Notes on the value restriction and Modula-3

Kragen Javier Sitaker, 2007 to 2009 (3 minutes)

(Warning, this note is kind of rambling with no real point.)

Finkel says, describing Modula-3's subtyping rules:

If every value of one type is a value of the second, then the first type is a called a 'subtype' of the second. For example, a record type TypeA is a subtype of another record type TypeB only if their fields have the same names and the same order, and all of the types of the fields of TypeA are subtypes of their counterparts in TypeB.

Initially, this struck me as violating ML's "value restriction" and therefore being unsafe, but I was wrong. Suppose we say

type Ushort = 0..65535;
     Long = -2147483648..2147483647;
     TypeB = record
       Data: Long;
     end;
     TypeA = record
       Data: Ushort;
     end;

Now it seems that Ushort is a subtype of Long, because every value of type Ushort is a value of type Long. So it is safe to assign a value of type Ushort to a variable of type Long. TypeA and TypeB have fields of the same names in the same order, and the single field in TypeA has a type that is a subtype of the single field in TypeB.

However, I guess if you're passing by value, you can safely copy a record of type TypeA into a variable declared as a record of type TypeB, and you're still safe with no run-time type checks.

Mutable Aliases Introduce Problems

It's only once you get into aliasing that you start running into problems; if you have a record that is mutably accessible through both TypeA and TypeB pointers, you can set its Data to -1 through the TypeB pointer and then access it through the TypeA pointer.

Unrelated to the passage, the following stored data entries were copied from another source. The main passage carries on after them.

Calculated properties

## ordered Hf₀.₅Ti₀.₅N (space group Pmmn), strained +2.4% in shear between [010] and [001]
DFT-PBE results
D(EF): 0.306 states/eV per atom
strain-induced change in total energy: 1.679 meV atom⁻¹
shear stress component: 2.098 GPa

## Rh (space group Fm-3m), at 15 GPa
MEAM (force field) results
mean atomic volume: 13.1 Å3/atom
measured: Rh (Fm-3m) at ambient pressure: volume = 13.75 Å³/atom (diffraction)

## GaN
PET-OMat-S (machine-learned potential) results
mean atomic volume: 11.8 Å3/atom
measured: volume = 11.52 Å³/atom (diffraction)

## AlB₃N₄ (space group P4̄3m), uniaxial strain ∥ [111]: +4.5%, transverse dimensions constant
GFN1-xTB (tight binding) results
strain-induced change in total energy: 23.37 meV atom⁻¹
uniaxial tensile stress (negative in compression): 21.70 GPa

## TaNb₂C₃ (space group P3̄m1), +3.6% axial strain in the [0001] direction
DFT-PBE results
a-axis lattice constant: 3.140 Å
c: 8.047 Å
density ρ: 9.733 g/cm^3
average nearest-neighbor distance ⟨dNN⟩: 2.248 Å
shortest bond length from C to its first coordination sphere: 2.245 Å
longest C–X distance (X = first-shell neighbor): 2.270 Å

## YbSi (space group Cmcm), +0.8% uniaxial strain along [100]
DFT (r2SCAN) results
remark: without LO-TO splitting
highest Γ-point phonon frequency: 393 1/cm

## PtNiSi₂ (space group Pmn2₁), uniaxial strain ∥ [100]: +2%, transverse dimensions constant
DFT-PBEsol results
average nearest-neighbor distance ⟨dNN⟩: 2.359 Å
shortest bond length from Ni to its first coordination sphere: 2.367 Å
longest Ni–X distance (X = first-shell neighbor): 2.822 Å

## tetragonal ZrO₂, +2.4% axial strain in the [110] direction
GW (G0W0 from PBE) results
theoretical Eg^dir: 5.430 eV
measured: ZrO2 (tetragonal, P42/nmc): smallest direct gap = 5.87 eV (film, nanostructure, 5 nm layers in Al2O3 nanolaminate, Al2O3 absorption subtracted, optical transmission and reflection)

## AlGa (space group P4/mmm), at 2 GPa
DFT-PBE results
frequency of the lowest Γ-point optical mode (negative values denote imaginary frequencies): 134.6 1/cm

## RbAu₃Se₂ (space group P3̄m1)
GLLB-SC results
CBM effective mass: 0.41 m_0

## RbC₈ (space group Fddd), -2.25% axial strain in the [010] direction
PBE+D3 results
remark: doubtful
mean density of states in a window of roughly ±0.4 eV centred on EF: 0.182 states/eV per atom

## FeCoPtNi (space group Pmm2), -1.6% axial strain in the [010] direction
DFT-PBE results
mean density of states in a window of roughly ±0.2 eV centred on EF: 0.995 states/eV per atom
average Fermi velocity: 2.832 10⁵ m/s
spin polarisation near the Fermi level: -59.91 %
highest spin moment of any atom: 2.748 μB

## Ga₆P₅As (space group R3)
GFN1-xTB (tight binding) results
frequency of the lowest Γ-point optical mode (negative values denote imaginary frequencies): 67.24 1/cm

## hexagonal K₃Sb
GW (G0W0 from PBE) results
theoretical Eg^dir: 0.831 eV
measured: band gap = 1.1 eV (hexagonal, n-type photocathode)

## NbSnSe₂Te₂ (space group P2/m), ε_biax = -1.5% in the (001) plane
rev-vdW-DF2 results
mean density of states in a window of roughly ±0.2 eV centred on EF: 0.468 states/eV per atom
strain-induced change in total energy: 2.772 meV atom⁻¹
mean in-plane stress (negative in compression): -1.081 GPa

## In₂HfGeO₇ (space group Cm), in the unit cell of In₂HfSiO₇
DFT-PBEsol results
theoretical Eg^dir: 2.612 eV

## Ga₂AlBi₃ (space group P6₃mc)
DFT-PBE results
density ρ: 6.562 g/cm^3
average nearest-neighbor distance ⟨dNN⟩: 2.787 Å
a-axis lattice constant: 4.551 Å
c: 22.39 Å
Bi-site bond length averaged over the 4 nearest neighbours: 2.791 Å

## SiO₂ (space group Cc)
HSE06@PBE results
theoretical Eg^dir: 7.423 eV
measured: SiO2 (P42/mnm): optical gap = 8.75 eV (single crystal, 290 K, optical absorption threshold)

## HfPtSi (space group F-43m), +1% biaxial strain in the (110) plane
MS2 results
mean atomic volume: 18.6 Å3/atom
measured: unstrained HfPtSi (Pnma): volume = 15.91 Å³/atom (diffraction)

## TaC (space group P3m1), at 4 GPa
DFT-PBE results
mean density of states in a window of roughly ±0.4 eV centred on EF: 0.391 states/eV per atom

## ordered W₀.₅Mo₀.₅S₂ (space group P6̄m2), strained +5.4% in shear between [11̄00] and [0001]
B3LYP results
theoretical energy band gap: 1.81 eV
measured: unstrained W0.5Mo0.5S2 (alloy, P63/mmc): band gap = 1.4 eV (photoluminescence at ambient conditions)

## CdSnO₂ (space group P4/nmm), at 1 GPa
GLLB-SC results
hole effective mass mh* harmonically averaged over directions: 0.745 m_0

## tetragonal perovskite SrZrO₃
PET-OMat-S (machine-learned potential) results
mean atomic volume: 14.2 Å3/atom
measured: SrZrO3 (Pnma): volume = 13.79 Å³/atom (diffraction)

## BaCeO2F2 (space group R3m), -1% biaxial strain in the (10-10) plane
PET-OMat-S (machine-learned potential) results
strain-induced change in total energy: 0.904 meV atom⁻¹
mean in-plane stress (negative in compression): -0.852 GPa

## ordered Ta₀.₇₅Nb₀.₂₅NO (space group Cm)
HSE06@PBE results
theoretical energy band gap: 3.38 eV

## IrGe (space group Pnma)
DFT (r2SCAN) results
mean atomic volume: 15.7 Å3/atom
measured: volume = 15.37 Å³/atom (diffraction)

## InGaPSb (space group P3m1), +2% biaxial strain in the (0001) plane
DFT-PBE results
remark: without LO-TO splitting
highest Γ-point phonon frequency: 290 1/cm

## Ni3Cu3Sn2 (space group R3m), at 3 GPa
DFT (r2SCAN) results
ΔV/V: -1.819 %

## ordered In₀.₄Al₀.₆As₀.₈Sb₀.₂ (space group R3m)
DFT-PBEsol results
CBM effective mass: 0.05 m_0

## wurtzite MgO (space group P6₃mc)
PET-OMAD-S (machine-learned potential) results
remark: without LO-TO splitting
highest Γ-point phonon frequency: 524 1/cm
measured: MgO (rocksalt, Fm-3m): highest zone-centre phonon = 396 cm⁻¹ (single crystal, 300 K, infrared spectroscopic ellipsometry)

## Pt₃ISn₂N (space group R3m)
DFT (LDA) results
remark: doubtful: it includes the strain energy of another functional's geometry
formation energy: -0.04 eV per atom

## PtNi₃Si₂ (space group P3̄m1)
SevenNet-0 (machine-learned potential) results
bulk modulus: 231 GPa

It seems that if you could ensure that the TypeB pointer were const --- that is, didn't allow modification of the pointed-to value --- you could avoid this. That would allow the following subtyping rule:

if                    TypeA is a subtype of TypeB
        -------------------------------------------------------
then    pointer to TypeA is a subtype of pointer to const TypeB

That allows you to copy a pointer to TypeA into a variable declared as pointer to const TypeB. Which is pretty much equivalent to copying a TypeA into a variable declared as TypeB, but more efficient.

Arrays

When it comes to arrays of the same element type but varying sizes, the definition of "A is a subtype of B" that works in the above subtyping rule is "A's indices are a superset of B's indices". That is, if you have an int[100] array, it's perfectly OK to copy a pointer to it someplace that is expecting a pointer to a const int[10] array; no run-time type checks will be needed. Actually, though, that's true even if that pointer isn't const --- which I guess is Finkel's point when he distinguishes "extensions" from "subtypes".

Lack of Conclusions

Anyway, just some interesting things I hadn't realized before about safe static typing. There's a subtyping relation that still applies after you take mutable references, and another one that doesn't, and the one that doesn't can be pretty broad.